Renucci couple initiated the modern rice processing center

Aerial view of the state-of-the-art Renucci Rice Processing Center (left) put up by Patrick Renucci and Rachel Renucci-Tan

ALANGALANG, Leyte- Five years since super typhoon “Yolanda” caused destruction in Leyte, the husband-and-wife team of Patrick Renucci and Rachel Renucci-Tan are finally seeing their dream of a “rice revolution” turn slowly but surely into reality.
Last October, the Renuccis successfully tested and commissioned the silos, wet bins and driers that form part of the state-of-the-art Renucci Rice Processing Center, considered the most technologically advanced center of its kind in the Philippines.
The Renuccis believed that the Philippines can become more than self-sufficient when it comes to rice, the most widely consumed staple in the Philippines, if farmers are given adequate access to high quality inputs such as seeds, fertilizers and basic mechanization.
Renucci-Tan said that the perennial problem of low productivity hounding the country’s rice farmers had little to do with having small parcels of noncontiguous land or inadequate irrigation.
The root of the problem, she said, was the farmers’ lack of easy access to capital to produce adequate farming inputs, including high quality seeds and fertilizers, as well as basic mechanization for them to make the most of their land.
“Their debt trap is also a major culprit as they sell whatever farming inputs they can amass just to be able to pay back their debt to usurious traders who also provide the farming inputs,” she said.
The Renuccis have proven over the past four years of working closely with the farmers that given the right inputs that the farmers can pay through low-interest loans, plus access to basic mechanization to speed up planting and harvesting, farmers can produce at least seven metric tons of rice per hectare, which is comparable to the output in Thailand and Vietnam, two of the world’s leading rice exporters.
The full operation of the Renucci Rice Processing Center aims to further increase productivity since the palay will be processed properly and efficiently to maximize rice output.
“For the first time, wet palay is pre-cleaned before drying—removing dirt, stones, grass, pests and other impurities.
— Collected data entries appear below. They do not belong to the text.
- Sc-Rh-Ir compound Sc3Rh2Ir (P-3m1): DFT (r2SCAN) energy of formation -1.10 eV/atom
- Mg-Zn-Sn compound MgZnSn (F-43m): DFT (PBE) energy of formation -0.02 eV/atom
- TeIBr (P21): r²SCAN+D4 energy of formation -0.17 eV/atom
- rubidium silver vanadium sulfide (RbAg2VS4) (Ama2): r²SCAN+rVV10 energy of formation -0.79 eV/atom
- RaHI (P4/nmm): r²SCAN+rVV10 energy of formation -1.40 eV/atom
- Ca-Cu compound Ca2Cu (Pnma): r²SCAN+rVV10 energy of formation -0.07 eV/atom
- lanthanum tin carbide (La3SnC) (Pm-3m): r²SCAN+rVV10 energy of formation -0.63 eV/atom
- LiNbB4 (P6/mmm): DFT (r2SCAN) energy of formation -0.52 eV/atom
- calcium palladium arsenide (CaPd2As2) (I4/mmm): r²SCAN+rVV10 energy of formation -0.80 eV/atom
- tin fluoride (SnF2) (Pna21): DFT (r2SCAN) energy of formation -2.37 eV/atom; vs measured: SnF2 (C2/c): formation enthalpy = -648.5 kJ/mol (298.15 K)
- NbPtAu (Imm2): DFT (PBEsol) energy of formation -0.48 eV/atom
- LuYO2Te (P4/nmm): DFT (r2SCAN) energy of formation -3.20 eV/atom
- cesium palladium bromide (CsPdBr3) (C2/m): r²SCAN+rVV10 energy of formation -1.02 eV/atom
- platinum lead germanide (Pt5PbGe) (P4/mmm): DFT (r2SCAN) energy of formation -0.26 eV/atom
- ScPS4 (P-1): r²SCAN+rVV10 energy of formation -1.09 eV/atom
- titanium phosphide (Ti3P) (I-4): r²SCAN+rVV10 energy of formation -0.93 eV/atom
- 3R-ZrCl2: rev-vdW-DF2 energy of formation -1.88 eV/atom; vs measured: ZrCl2 (phase not stated): formation enthalpy = -120 kcal/mol (single crystal, 298.15 K)
- Tc2FeP4 (C2/m): DFT (r2SCAN) energy of formation -0.52 eV/atom
- lutetium silver gold oxide (Lu2AgAuO4) (P2/m): DFT (r2SCAN) energy of formation -2.45 eV/atom
- BaC4O4 (I4/mcm): hybrid DFT (HSE06) energy of formation -1.22 eV/atom
- Li-Sc-Cu compound LiScCu2 (Fm-3m): DFT (PBE) energy of formation -0.11 eV/atom
- Li5InO4 (C2/m): r²SCAN+rVV10 energy of formation -2.00 eV/atom
- Ni2GaAl2Si (P-4m2): DFT (r2SCAN) energy of formation -0.46 eV/atom
- K3Nb3MoO12 (R3m): DFT (r2SCAN) energy of formation -2.61 eV/atom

Clean palay is then electronically weighed as part of the drying system to ensure scientifically precise moisture extraction. Simply drying the palay under the sun keeps moisture and pests trapped in the grains. Dried palay is then stored in chilled, fully aerated and temperature controlled wet bins and silos,” she said.
The entire process from palay intake to drying to storage in silos is managed from a single control room, she said. There are virtually no production errors. Production is optimized and costs are reduced, thus boosting the income of farmers.
The fully automated, digitally controlled driers bring down the moisture content of palay to the desired 14 percent Renucci-Tan added.